How does the quality of the model change after running weight averaging on a single checkpoint ?

DigitalPhonetics / IMS-Toucan

Controllable and fast Text-to-Speech for over 7000 languages!

Apache License 2.0

1.4k stars 158 forks source link

How does the quality of the model change after running weight averaging on a single checkpoint ? #142

Closed Ca-ressemble-a-du-fake closed 1 year ago

Ca-ressemble-a-du-fake commented 1 year ago

Hi,

In order to save disk space, I only keep the last checkpoint of a model ("Meta_A/checkpoint_XYZ.pt") after running the weight averaging. But then later I train a new model and run weight averaging again (so it shows that it runs on the first model "A" with a single checkpoint).

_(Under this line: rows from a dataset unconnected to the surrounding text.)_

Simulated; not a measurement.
{"formula": "Mg4Co5Te3O18", "space_group": "C2/c", "property": "magnetic ground state among collinear orders", "method": {"name": "r²SCAN+U (U = 2.3 eV on Co)", "program": "dft", "known_error": "On oxides and halides with a U in our tests, it told rightly whether a magnet has a net moment or is an antiferromagnet in 158 of 184, missed measured ordered moments by 0.3 μB on average, and gave an order to 10 of 11 that really have none. Its competing phases and elements may have used any of our builds. Put on one zero, their energies agreed within 0.13 meV per atom in nine of ten, but about one magnetic run in fifty ended in another state."}, "notes": ["The moments are spins alone, and a site's is that within a sphere whose radius is about 0.4 of its atom's shortest bond.", "A label such as Co1 counts that element's sites, in the structure's order.", "The values with spin–orbit coupling rest on a further run, with no atom moved and the spins started along c. All the others leave it out.", "In our tests on oxides, the gap in r²SCAN with a U missed measured ones by 0.5 eV on average, and was about as often too wide as too narrow."], "caution": "Some of these results are doubtful; see the notes after them.", "structure": {"cell": {"a": 14.845, "b": 8.835, "c": 10.37, "beta": 94.3}, "sites": [["Mg", "8f", 0.0242, 0.3456, 0.0419], ["Mg", "8f", 0.2041, 0.137, 0.9268], ["Co", "4e", 0, 0.8122, 0.25], ["Co", "8f", 0.1399, 0.1489, 0.2676], ["Co", "8f", 0.1649, 0.2873, 0.5555], ["Te", "4a", 0, 0, 0], ["Te", "8f", 0.1618, 0.4957, 0.8021], ["O", "8f", 0.0703, 0.0123, 0.6616], ["O", "8f", 0.0735, 0.1623, 0.9388], ["O", "8f", 0.0716, 0.1641, 0.4345], ["O", "8f", 0.0772, 0.492, 0.433], ["O", "8f", 0.0953, 0.342, 0.703], ["O", "8f", 0.1058, 0.3477, 0.1963], ["O", "8f", 0.2258, 0.3406, 0.3919], ["O", "8f", 0.2352, 0.3494, 0.8988], ["O", "8f", 0.2487, 0.0272, 0.327]], "relaxed_in": "r²SCAN+U (U = 2.3 eV on Co)", "starting_structure": "a calculated one from the Materials Project"}, "values": {"magnetic_order": "antiferromagnetic", "kind_of_order_is_decided_in_this_method": false, "net_moment_μB_per_formula_unit": 0.0, "site_moments_μB": {"Co1": [2.6, -2.6], "Co2": [2.53, -2.53], "Co3": [2.54, -2.54], "O3": [0.06, -0.06, 0.0], "O5": [0.07, -0.07, 0.01, -0.01], "O6": [0.04, -0.04], "O7": [0.09, -0.09, 0.04, -0.04], "O9": [0.05, -0.05, 0.01, -0.01]}, "with_spin_orbit": {"sizes_of_spin_moments_μB": {"Co": 2.55}}, "without_it_on_the_same_k_points": {"sizes_of_spin_moments_μB": {"Co": 2.55}}, "list_of_orders": [{"order": "spins opposed in none of the Co3–Co3 pairs at 2.93 Å, none of the Co2–Co3 pairs at 3.22 Å, all of the Co1–Co3 pairs at 3.40 Å and none of the Co1–Co2 pairs at 3.62 Å", "energy_meV_per_magnetic_atom": -3.5}, {"order": "spins opposed in none of the Co3–Co3 pairs at 2.93 Å, none of the Co2–Co3 pairs at 3.22 Å, none of the Co1–Co3 pairs at 3.40 Å and all of the Co1–Co2 pairs at 3.62 Å", "energy_meV_per_magnetic_atom": -3.5}, {"order": "the ground state's order (spins opposed in none of the Co3–Co3 pairs at 2.93 Å, half of the Co2–Co3 pairs at 3.22 Å, half of the Co1–Co3 pairs at 3.40 Å and all of the Co1–Co2 pairs at 3.62 Å)", "energy_meV_per_magnetic_atom": -3.4}, {"order": "spins opposed in all of the Co3–Co3 pairs at 2.93 Å, none of the Co2–Co3 pairs at 3.22 Å, none of the Co1–Co3 pairs at 3.40 Å and all of the Co1–Co2 pairs at 3.62 Å", "energy_meV_per_magnetic_atom": -2.5}, {"order": "parallel spins", "energy_meV_per_magnetic_atom": 0}]}, "ground_state": {"method": "r²SCAN+U", "program": "dft", "energy_above_hull_meV_per_atom": 16}, "notes_on_the_results": {"notes": ["By their coarse meshes of k-points, the list's energies can be several meV off.", "The magnetic order is undecided, since the lowest states are too close to rank with confidence. One of them has a net moment of 3.0 μB per formula unit, and the values are for another. Spins are parallel out to 2.93 Å, and opposed in half of the Co2–Co3 pairs at 3.22 Å and in half at 3.36 Å.", "No state is clearly lower than this one, of those found from 83 collinear starts. The list's distances and energies, per Co, are from rougher runs with fewer k-points, on the structure relaxed from parallel spins. With the full k-points, and relaxed only where that promised a gain, this state lies 3.4 meV per Co below parallel spins. Relaxing this order promised next to no gain, so its structure is the one to which the parallel start relaxed. The gap depends on the order: in r²SCAN+U and on the same k-points, another state, with a net moment of 3.0 μB per formula unit, has a gap that is 0.07 eV narrower. The list leaves out further states, from −3.2 up.", "The electrons with a U may settle in several states, and this is the lowest that a search found in this cell."]}}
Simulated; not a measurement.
{"formula": "NiTi2O5", "space_group": "Cmcm", "property": "surface energy and band edges", "of": {"face": "(1 0 0)", "termination": "NiTi2O5, with NiTi2O5 at 1.89 Å beneath it as cut"}, "method": {"name": "r²SCAN+U (U = 2.4 eV on Ni and 1.4 eV on Ti) on a slab", "program": "dft", "known_error": "Magnets with a gap are untested, and on ten faces of other crystals ionisation energies were on average 0.8 eV too low in r²SCAN and 0.4 eV off in HSE06, and up to 1.7 and 1.1 too low. No slab in those tests had a U."}, "notes": ["The slab was started in the crystal's magnetic order, and no other was tried at the face.", "The moments are sizes, for each element's outermost atoms, however deep those lie. Each is within a sphere whose radius is about 0.4 of its atom's shortest bond, so a change in that bond at the face changes the value by that alone.", "The cut breaks 8.4 Ti–O (1.95 Å) and 4.2 Ni–O (2.05 Å) bonds per nm², for the two new faces together.", "With a U, the d or f electrons at a face may have several states, and no other was sought.", "The slab is bare and stoichiometric. A learned potential (PET-OMat) chose its cut and starting positions, from which r²SCAN+U relaxed it, with its middle held. A reconstruction may have been missed.", "The remaining notes are on the crystal's structure and ground state.", "In our tests on oxides of divalent Mn or Ni, the gap in r²SCAN with a U was mostly too narrow, by up to 1.8 eV.", "r²SCAN+U can choose the wrong magnetic order, or give one to a crystal that really has none."], "values": {"surface_energy_J_per_m2": 0.94, "ionisation_energy_eV": 6.34, "electron_affinity_eV": 3.82, "gap_at_face_eV": 2.52, "tensile_surface_stress_averaged_over_directions_N_per_m": 1.8, "outer_atoms_move_out_from_slab_middle_A": {"Ni": -0.07, "Ti": -0.11, "O": {"least": -0.04, "greatest": 0.18}}, "moment_within_spheres_of_topmost_atoms_μB": {"Ni": 1.65}, "their_moment_within_spheres_in_the_crystal_μB": {"Ni": 1.68}}, "structure": {"cell": {"a": 3.788, "b": 9.613, "c": 9.963}, "sites": [["Ni", "4c", 0, 0.1941, 0.25], ["Ti", "8f", 0, 0.1354, 0.5678], ["O", "4c", 0, 0.7758, 0.25], ["O", "8f", 0, 0.0467, 0.1128], ["O", "8f", 0, 0.3153, 0.0624]], "relaxed_in": "r²SCAN+U (U = 2.4 eV on Ni and 1.4 eV on Ti)", "starting_structure": "a calculated one from the Open Quantum Materials Database", "slab": {"atoms": 144, "thickness_A": 17.0, "surface_cell": {"a": 9.61, "b": 9.96, "gamma": 90.0}}}, "ground_state": {"method": "r²SCAN+U", "program": "dft", "energy_above_hull_meV_per_atom": 34, "magnetic_order": "antiferromagnetic"}, "notes_on_the_results": {"notes": ["A calculation of the band edges in HSE06 failed."]}, "run_times": {"this_property": ["The learned potential PET-OMat, first guess at the structure, which DFT may not use (16 atoms): 8 s on 4 vCPUs (Intel Xeon).", "The learned potential PET-OMat, screening and relaxations of candidate slabs, 4 runs: from 68 s (at most 96 atoms, 1 face) to 7.7 min (at most 96 atoms, 13 faces) on 16 vCPUs (AMD EPYC), summing to 16 min.", "r²SCAN+U relaxation in a fixed cell, 8 runs (spin-polarised, cell with vacuum): from 58 s (32 atoms, 25 k-points, 6 steps) to 5.7 min (144 atoms, 4 k-points, 8 steps) on 16 vCPUs (AMD EPYC), summing to 24 min.", "r²SCAN+U single point, 15 runs (spin-polarised): from 27 s (32 atoms, 16 k-points, cell with vacuum) to 5.3 min (144 atoms, 9 k-points, cell with vacuum) on 16 vCPUs (AMD EPYC), summing to 25 min.", "r²SCAN+U single point, 2 runs (16 atoms, spin-polarised): 43 s (108 k-points) and 54 s (84 k-points) on 4 vCPUs (AMD EPYC).", "r²SCAN+U single point with band energies, 4 runs (spin-polarised, cell with vacuum): from 2.7 min (48 atoms, 36 k-points, bands at 43 k-points) to 9.1 min (144 atoms, 9 k-points, bands at 12 k-points) on 16 vCPUs (AMD EPYC), summing to 22 min.", "r²SCAN+U single point with band energies (16 atoms, 81 k-points, bands at 1 k-point, spin-polarised): 38 s on 4 vCPUs (AMD EPYC).", "HSE06 single point with band energies (16 atoms, 81 k-points, bands at 2 k-points, spin-polarised): 92 s on 16 vCPUs (AMD EPYC).", "HSE06 single point, 2 runs (spin-polarised, cell with vacuum): 26 min (32 atoms, 16 k-points) and 52 min (48 atoms, 6 k-points) on 16 vCPUs (AMD EPYC).", "HSE06 single point, unfinished (96 atoms, 4 k-points, spin-polarised, cell with vacuum): 5.0 h on 32 vCPUs (AMD EPYC).", "HSE06 single point, unfinished (64 atoms, 8 k-points, spin-polarised, cell with vacuum): 5.0 h on 16 vCPUs (AMD EPYC).", "Together these used 284 vCPU-hours.", "These runs were for 4 cuts of its faces together."]}}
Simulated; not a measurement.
{"formula": "MoPt12In3", "space_group": "P4/mmm", "property": "orbital make-up of the electronic states", "method": {"name": "r²SCAN, with Löwdin's projections of the states", "program": "our DFT code", "known_error": "In our tests on 61 crystals, our DFT code and VASP agreed within 0.05 eV on a centre and 1 point on a share nine times in ten, but another choice of orbitals often changes a share by 10 to 60% of itself, and typically moves a centre by 0.1 eV, or by 0.3 for an early metal's d and 0.7 for a metal's p."}, "notes": ["Our DFT code projects the states on free atoms' orbitals, made orthogonal by Löwdin's method, and our own script averages over energy, so counts and shares are approximate.", "A shell's centre is the mean energy of the middle 80% of its filled states, over all its element's atoms, and its marks are the means around their 10% and 90% points. Its count includes its share of the bonds, so a formally empty shell has one too.", "Energies are from the Fermi level, and states are counted down to −12 eV, or −17 for Mo 4d, In 5s and In 5p. A shell may have gaps between its marks, so its centre is a mean and needn't be a level. Weight in a distant band can pull a mark far out, and the centre too.", "Densities of states are of both spins, and are converged to about 5%, except beside narrow peaks and in dips. Those at the Fermi level are averaged over about 0.1 eV, so beside a steep edge they take in its tail.", "The rest of the states lies in shells that aren't named, such as most elements' outer s, or in no orbital, as between the atoms. Most metals' empty p shells aren't projected on, so their neighbours' counts and shares take in part of that weight.", "These states are calculated without spin–orbit coupling, which would split In 5p and Pt 5d.", "The remaining notes are on the crystal's structure and ground state.", "r²SCAN can give a metal moments that are too large, or that the real one lacks, and can choose the wrong order."], "caution": "The crystal's structure or ground state is in some doubt; see the notes after the results.", "values": {"filled_shells": {"Mo 4d": {"electrons_per_atom": 5.0, "centre_eV": -3.6, "lower_mark_eV": -6.6, "upper_mark_eV": -0.6}, "Pt 5d": {"electrons_per_atom": 9.0, "centre_eV": -3.4, "lower_mark_eV": -5.9, "upper_mark_eV": -1.1}, "In 5s": {"electrons_per_atom": 1.2, "centre_eV": -6.48, "lower_mark_eV": -9.3, "upper_mark_eV": -0.8}, "In 5p": {"electrons_per_atom": 2.1, "centre_eV": -4.79, "lower_mark_eV": -7.8, "upper_mark_eV": -1.7}}, "states_at_the_fermi_level_per_eV_per_atom": 0.55, "mean_states_per_eV_per_atom_in_ranges_from_the_fermi_level": {"−1.5 to 0 eV": 0.84, "−0.3 to 0 eV": 0.7, "0 to 0.3 eV": 0.44, "0 to 1.5 eV": 0.5}, "shares_at_the_fermi_level_percent": {"Pt 5d": 81, "Mo 4d": 10, "In 5p": 2, "In 5s": 2, "the rest": 4}, "states_at_the_fermi_level_per_eV_per_atom_of_its_element": {"Mo 4d": 0.91, "Pt 5d": 0.59, "In 5s": 0.058, "In 5p": 0.07}}, "structure": {"cell": {"a": 3.995, "c": 15.989}, "sites": [["Mo", "1a", 0, 0, 0], ["Pt", "1c", 0.5, 0.5, 0], ["Pt", "1d", 0.5, 0.5, 0.5], ["Pt", "2h", 0.5, 0.5, 0.2455], ["Pt", "4i", 0, 0.5, 0.1175], ["Pt", "4i", 0, 0.5, 0.3741], ["In", "1b", 0, 0, 0.5], ["In", "2g", 0, 0, 0.2508]], "relaxed_in": "r²SCAN", "starting_structure": "a calculated one from the Alexandria database"}, "ground_state": {"method": "r²SCAN", "program": "our DFT code", "energy_above_hull_meV_per_atom": 0, "magnetic_order": "ferromagnetic", "kind_of_order_is_decided_in_this_method": false}, "notes_on_the_results": {"notes": ["Within 1.5 eV of the Fermi level the density of states, per eV and atom and averaged over about 0.1 eV, is highest (1.29) at the lower end of that range. Within 1.5 eV of the Fermi level it is lowest (0.36) at +0.40 eV.", "The remaining notes are on the crystal's structure and ground state.", "The magnetic order is undecided, since the lowest states are too close to rank with confidence."]}, "run_times": {"this_property": ["Our DFT code, r²SCAN single point with density of states (16 atoms, 243 k-points, 1,445-point k-mesh for the density of states, spin-polarised): 2.4 min on 16 vCPUs (Intel Xeon)."]}}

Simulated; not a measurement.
{"formula": "Li2PuSbS4", "space_group": "P2/m", "property": "Mössbauer parameters", "of": {"nucleus": "121Sb"}, "method": {"name": "r²SCAN", "program": "dft", "known_error": "In our tests its isomer shifts missed 16 measured ones by 0.5 mm/s on average, and its quadrupole couplings missed 83 measured ones of various elements, three of them Sb's, by 10% in the median."}, "notes": ["The parameters are for atoms at rest. Velocities are for the γ ray of 37.13 keV. The coupling is eQVzz, for the ground level's tabulated quadrupole moment Q of −543 mb (Stone, IAEA, INDC(NDS)-0833, 2021).", "The hyperfine field rests on the calculated magnetic order, leaves out its orbital and dipolar parts, and isn't given as a value. At Sb in Pd₂MnSb it was 15% too large (Phys. Rev. C 13, OSTI 7362589).", "The isomer shift is against InSb, from the density at the nucleus by a straight line that is fitted to the measured shifts of 16 sites. In our tests that line put InSb itself at +0.47 mm/s, and not at zero. How well it ranks similar crystals hasn't been tested.", "Spin–orbit coupling is left out, which can move the gradients at and beside Pu and Sb. In our tests it moved some heavy elements' by next to nothing, and Bi's in Bi₂Se₃ by over half.", "The gradients are those of the magnetic state, whose order, uneven filling of the orbitals or slight distortion can give a site a gradient or an asymmetry that the structure's symmetry forbids.", "A range runs over a site's atoms, which the magnetic state makes differ.", "The remaining notes are on the crystal's structure and ground state.", "A partly filled 5f shell has several states in r²SCAN, and a calculation can end in one that is up to 0.1 eV per atom above the lowest, with another gap and another ranking of the magnetic orders.", "r²SCAN puts the filled 5f levels of plutonium too high and the empty ones too low, so the real gap may be much wider than r²SCAN's.", "r²SCAN can choose the wrong magnetic order, or give one to a crystal that really has none."], "caution": "The crystal's structure or ground state is in some doubt; see the notes after the results.", "values": {"sites": {"Sb": {"isomer_shift_mm_per_s": -9.01, "quadrupole_coupling_mm_per_s": -0.92, "Vzz_1e21_V_per_m2": 2.09, "asymmetry": {"from": 0.54, "to": 0.56}, "contact_hyperfine_field_T": null}}}, "structure": {"cell": {"a": 6.599, "b": 3.963, "c": 6.878, "beta": 110.62}, "sites": [["Li", "1a", 0, 0, 0], ["Li", "1f", 0, 0.5, 0.5], ["Pu", "1e", 0.5, 0.5, 0], ["Sb", "1g", 0.5, 0, 0.5], ["S", "2m", 0.2462, 0, 0.7438], ["S", "2n", 0.2464, 0.5, 0.25]], "relaxed_in": "r²SCAN", "starting_structure": "a calculated one from the Alexandria database"}, "ground_state": {"method": "r²SCAN", "program": "dft", "energy_above_hull_meV_per_atom": 40, "magnetic_order": "antiferromagnetic"}, "notes_on_the_results": {"notes": ["At Sb the calculation gives a contact hyperfine field of size 0.0 T.", "By Löwdin's projections, Sb's valence shell holds 1.94 s and 2.19 p electrons, of which the p orbital along the axis of Vzz holds 0.71 electrons, and the two across it 0.74 each on average. These counts move charge from anions to cations, so they compare only between sites with like neighbours, and to about 0.03 electron. In our tests an imbalance of under 0.2 electron followed the gradient poorly. In a few test crystals an s electron was worth about −19 mm/s of shift, and a p electron +1.", "The remaining notes are on the crystal's structure and ground state.", "The ground state's moments on plutonium are the spins alone, without the orbital moments that spin–orbit coupling brings. The real moments on plutonium, and their order, may be quite different, or they may vanish."]}, "run_times": {"this_property": ["r²SCAN single point with electric field gradients (32 atoms, 96 k-points, spin-polarised): 4.7 min on 16 vCPUs (Intel Xeon).", "r²SCAN single point (32 atoms, 96 k-points, spin-polarised): 5.4 min on 16 vCPUs (Intel Xeon).", "Together these used 2.7 vCPU-hours."]}}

Will it change the best.pt of the first model "A" ? Will it matter if I use it as a pretrained checkpoint to finetune a new model on it ?

Thanks in advance for your explanation!

Flux9665 commented 1 year ago

The weight averaging takes the average weights of the last n checkpoints. If you delete all models but the last one and re-run the averaging, the resulting model will be the average of just one model, i.e. just the model itself. The impact on the quality is probably negligible for models where one epoch is just a couple of steps. The impact will be greater for models where the checkpoints are many thousands of steps apart. SO I believe for your use cases this does not matter.

Ca-ressemble-a-du-fake commented 1 year ago

That's clear thank you!